Confirmation still expected today

? Senate Democrats on Tuesday attacked the nomination of Condoleezza Rice as U.S. secretary of state, arguing in a daylong debate that she had misled Congress and the public on the need for war against Iraq and threatening to tarnish her expected approval.

Rice, who has been President Bush’s White House national security adviser for four years, was one of the loudest voices urging war, Democrats said. She repeatedly deceived members of Congress and Americans at large about justifications for the war, said Sen. Mark Dayton, D-Minn.

“I don’t like impugning anyone’s integrity, but I really don’t like being lied to,” Dayton said. “Repeatedly, flagrantly, intentionally.”

Rice is expected to win confirmation today. Senate Majority Leader Bill Frist, R-Tenn., predicted that Rice would have “an overwhelming majority” of votes.
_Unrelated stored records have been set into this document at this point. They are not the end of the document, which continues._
ML estimates for possibly hypothetical materials (not simulated directly):

[ML-HSE06] a-Si-Al-Sr-O-N (cation ratio Si:Al:Sr = 63:25:12, N/(N+O) = 0.37) (remark: a learned potential made the glass): estimated gap with tail states = 4.41 eV
[ML-HSE06] amorphous Al45Si26Mg20Ti9 oxide (remark: a learned potential made the glass): estimated gap with tail states = 4.64 eV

crystal  symmetry  system  theory  remark  result
Th2(BO4)(PO4)  P21/c  S on P's site  ML-PBE0  further charges may be stable  (1+/0) defect level above the top of the valence band 4.69 eV
a-W$_{0.77}$B$_{0.16}$Al$_{0.07}$O$_{2.655}$  -  -  ML-r2SCAN with HSE06's shift  a learned potential made the glass; this method failed a lab check  predicted optical band gap (Tauc) 4.07 eV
interface between Sc(0001) and calcium hexaboride-structured LaB₆(111) | ML-r²SCAN+rVV10 (remark: this method failed a lab check) | work of separation: 2.88 J/m²
interface between Fe(110) and rock salt-structured KBr(001) | ML-r²SCAN+rVV10 (remark: this method failed a lab check) | work of separation: 0.50 J/m²
interface between Rh(001) and C40-structured VSi₂(112̄1) | ML-r²SCAN+rVV10 (remark: this method failed a lab check) | work of separation: 5.18 J/m²
interface between CuAu(101) and B-type pentoxide-structured Ta₂O₅(110) | ML-r²SCAN+rVV10 (remark: this method failed a lab check) | work of separation: 0.88 J/m²
interface between Pb(111) and spinel-structured ZnAl₂O₄(001) | ML-r²SCAN+rVV10 (remark: this method failed a lab check) | work of separation: 0.44 J/m²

Sen. Richard Lugar, R-Ind., cautioned against “inflammatory rhetoric that is designed merely to create partisan advantage or to settle partisan scores.”
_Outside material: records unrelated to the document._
Properties predicted by machine learning for materials that may not exist (not first-principles results)

With ML-r²SCAN, we obtain for the francium gold hydride Fr5AuH4 (#71) an estimated band-gap energy of 1.85 eV.
With ML-r2SCAN+rVV10, we obtain for the rubidium erbium bromide Rb3ErBr6 (#5) (remark: 4f levels left out) an estimated band-gap energy of 4.99 eV.
With ML-r²SCAN, we obtain for intermetallic La6PtAu5 (#65) an estimated band-gap energy of 0.00 eV.
With ML-r2SCAN+rVV10, we obtain for the calcium lanthanum oxide CaLa2O4 (#62) an estimated band-gap energy of 3.52 eV.
With ML-r2SCAN+U, we obtain for Cr3LaO16P4 (#6) an estimated band-gap energy of 1.21 eV.
Calculations on the manganese iron iridium oxide Mn16Fe2IrO22 (#146) with ML-r2SCAN+U yield an estimated band-gap energy of 1.04 eV.
Calculations on intermetallic Eu3Pt9Al8Bi4 (#111) with ML-r²SCAN yield an estimated band-gap energy of 0.00 eV.
With ML-r²SCAN, we obtain for Ba2NiScPO3 (P4/nmm) an estimated band-gap energy of 0.00 eV.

CaCrVO<sub>9</sub>P<sub>2</sub> (No. 62)
functional: ML-HSE
birefringence: 0.062

PaBr<sub>2</sub>Cl<sub>2</sub> (No. 65)
functional: ML-HSE
birefringence: 0.229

Machine-learning estimates:

* HgBeSe2 (Pmn21): ML-r2SCAN+rVV10 and r2SCAN largest shear piezoelectric strain coefficient 8.8 pC/N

Rice would succeed Colin Powell, who often found himself on the outside looking in with Bush’s close circle of war and national security advisers.

By contrast, Rice is a trusted Bush loyalist. As a principal architect of the Iraq invasion and the administration’s war on terrorism, she shares blame for overstating the threat posed by Saddam Hussein, Democrats said.
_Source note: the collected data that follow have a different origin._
Learned estimates of DFT results (not calculations):

According to ML-DFT (r2SCAN), rhombohedral Ca₄Zn₃Sn intermetallic [R3̄m] has an interband ε2 (3 eV) of 7.01.

According to ML-DFT (r2SCAN), tetragonal calcium iridium oxide Ca₃Ir₂O₇ [I4/mmm] has an interband ε2 (3 eV) of 2.05.

At the ML-DFT (r2SCAN) level, La4Ru3C5 [C2/m] shows an interband ε2 (3 eV) of 11.2.

According to ML-DFT (r2SCAN), rhombohedral La₉Y₄N₄O₇ [R3̄m] has an interband ε2 (3 eV) of 2.84.

At the ML-DFT (r2SCAN) level, tetragonal NiFe₄AuGa₂ intermetallic [P4/mmm] shows an interband ε2 (3 eV) of 11.7.

According to ML-DFT (r2SCAN), monoclinic Pd₅Tl₃ intermetallic [C2/c] has an interband ε2 (3 eV) of 10.3.

According to ML-DFT (r2SCAN), La5Au3 [Cmmm] has an interband ε2 (3 eV) of 5.55.

At the ML-DFT (r2SCAN) level, trigonal iridium aluminum platinum boride IrAl₃PtB [P3] shows an interband ε2 (3 eV) of 14.0.

At the ML-DFT (r2SCAN) level, tetragonal BaSc₄Al₅ intermetallic [P4/mmm] shows an interband ε2 (3 eV) of 12.4.

According to ML-DFT (r2SCAN), tetragonal Nb₄Ru₅Zn intermetallic [P4/mmm] has an interband ε2 (3 eV) of 30.3.

According to ML-DFT (r2SCAN), orthorhombic ScMo₂Ga intermetallic [Ama2] has an interband ε2 (3 eV) of 20.4.

According to ML-DFT (r2SCAN), trigonal Ba₂Zn₆Ga intermetallic [P3̄m1] has an interband ε2 (3 eV) of 10.3.

According to ML-DFT (r2SCAN), tetragonal SrCa₂LaPt intermetallic [P4/mmm] has an interband ε2 (3 eV) of 4.62.

According to ML-DFT (r2SCAN), monoclinic Sc₆Sb₂TeSe₃ [C2/m] has an interband ε2 (3 eV) of 8.1.

At the ML-DFT (r2SCAN) level, rhombohedral Ba₂MgAl₃VIn₄ [R3m] shows an interband ε2 (3 eV) of 15.8.

At the ML-DFT (r2SCAN) level, monoclinic Ta₃GaNi₆Mo₅ intermetallic [C2/m] shows an interband ε2 (3 eV) of 24.2.

According to ML-DFT (r2SCAN), tetragonal Ir₁₀Pd₃Rh₃ intermetallic [P4₂/nnm] has an interband ε2 (3 eV) of 16.1.

According to ML-r2SCAN+rVV10, orthorhombic calcium gallium bismuth antimonide Ca₄Ga₁₄Bi₇Sb₅ [Cmcm] has an interband ε2 (3 eV) of 21.7.

According to ML-DFT (r2SCAN), Ru2Rh5Pt5 [Pmmm] has an interband ε2 (3 eV) of 14.9.

According to ML-DFT (r2SCAN), orthorhombic lanthanum palladium gold germanide La₂PdAuGe₄ [Amm2] has an interband ε2 (3 eV) of 13.2.

At the ML-DFT (r2SCAN) level, SrIrZn2In [P4/mmm] shows an interband ε2 (3 eV) of 14.3.

At the ML-DFT (r2SCAN) level, hexagonal rhodium aluminum phosphide Rh₆Al₂P [P6̄2m] shows an interband ε2 (3 eV) of 13.7.

At the ML-DFT (r2SCAN) level, tetragonal La₅AlAu₄ intermetallic [P4/mmm] shows an interband ε2 (3 eV) of 5.95.

According to ML-DFT (r2SCAN), Sr2Zn8InAg8Au [P4/mmm] has an interband ε2 (3 eV) of 4.51.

ML estimates for real and hypothetical materials (not simulated directly).

crystal; space group; theory; lowest of the three principal unscreened plasma energies [eV]
Ru5Ti6Zn; Immm, orthorhombic; ML-DFT (r2SCAN); 2.79
Sr10Ni6Sn20Pd9Rh5; I4/m; ML-DFT (r2SCAN); 2.35
Ag5AlS; P4/mmm, tetragonal; ML-DFT (r2SCAN); 4.68
La2NiCuZn4; Amm2; ML-DFT (r2SCAN); 2.93
AuGa4U; Cmcm, orthorhombic; ML-DFT (r2SCAN); 2.66
P2S3Sc6Se; C2/m, monoclinic; ML-DFT (r2SCAN); 3.37
AgBi2La; P4/nmm, tetragonal; ML-r2SCAN+rVV10; 1.93
CuRhRuTi; Pmmm, orthorhombic; ML-DFT (r2SCAN); 4.10
Ca2Co4Ge4Y; I-42m, tetragonal; ML-DFT (r2SCAN); 1.73
Ag4Ba2CaIn3; P-4m2, tetragonal; ML-DFT (r2SCAN); 2.70
OsP2Zr; Pnma, orthorhombic; ML-DFT (r2SCAN); 2.07
B2FeMn; Pmc2_1, orthorhombic; ML-DFT (r2SCAN); 3.29
Rh18TaTi3; P-3c1, trigonal; ML-DFT (r2SCAN); 4.20
BiCu2Pd8; C2/m, monoclinic; ML-DFT (r2SCAN); 3.33
AuBi2Sr; I4/mmm, tetragonal; ML-r2SCAN+rVV10; 3.15
PScV; I4/mmm, tetragonal; ML-DFT (r2SCAN); 2.23
Hf4MnSn3; P4/mmm; ML-DFT (r2SCAN); 2.39
HfRh; I4/mmm, tetragonal; ML-DFT (r2SCAN); 4.53
Mg2PdMn; P4mm; ML-DFT (r2SCAN); 4.75
Ge4NiSr2Zn3; P-4m2, tetragonal; ML-DFT (r2SCAN); 2.80
BaCa2ScSe4; P2/m, monoclinic; ML-r2SCAN+rVV10; 2.46
AlB2N2Nb3Zr8; P-3m1, trigonal; ML-DFT (r2SCAN); 2.00
Fe5Si2Y; Immm, orthorhombic; ML-DFT (r2SCAN); 3.04
Au9SnZn3; C2/m, monoclinic; ML-DFT (r2SCAN); 5.57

“My vote against this nominee is my statement that this administration’s lies must stop now,” Dayton said in opposing Rice’s nomination on the Senate floor.

Politicians rarely use the word “lie,” preferring some of the milder terms other Democrats used Tuesday.

“There was no reason to go to war in Iraq when we did, the way we did and for the false reasons we were given,” said Sen. Edward M. Kennedy, D-Mass.

Rice is not directly responsible for intelligence failures prior to the Iraq war that overestimated Saddam’s nuclear capability, said Sen. Carl Levin, D-Mich. “But she is responsible for her own distortions and exaggerations of the intelligence which was provided to her,” Levin said.

Republicans who took the floor to endorse Rice included Sen. Chuck Hagel, R-Neb., who has been a sometime critic of the Bush administration’s Iraq policies.

“Dr. Rice has the intelligence, the integrity and the experience for this job. She has the president’s confidence,” Hagel said.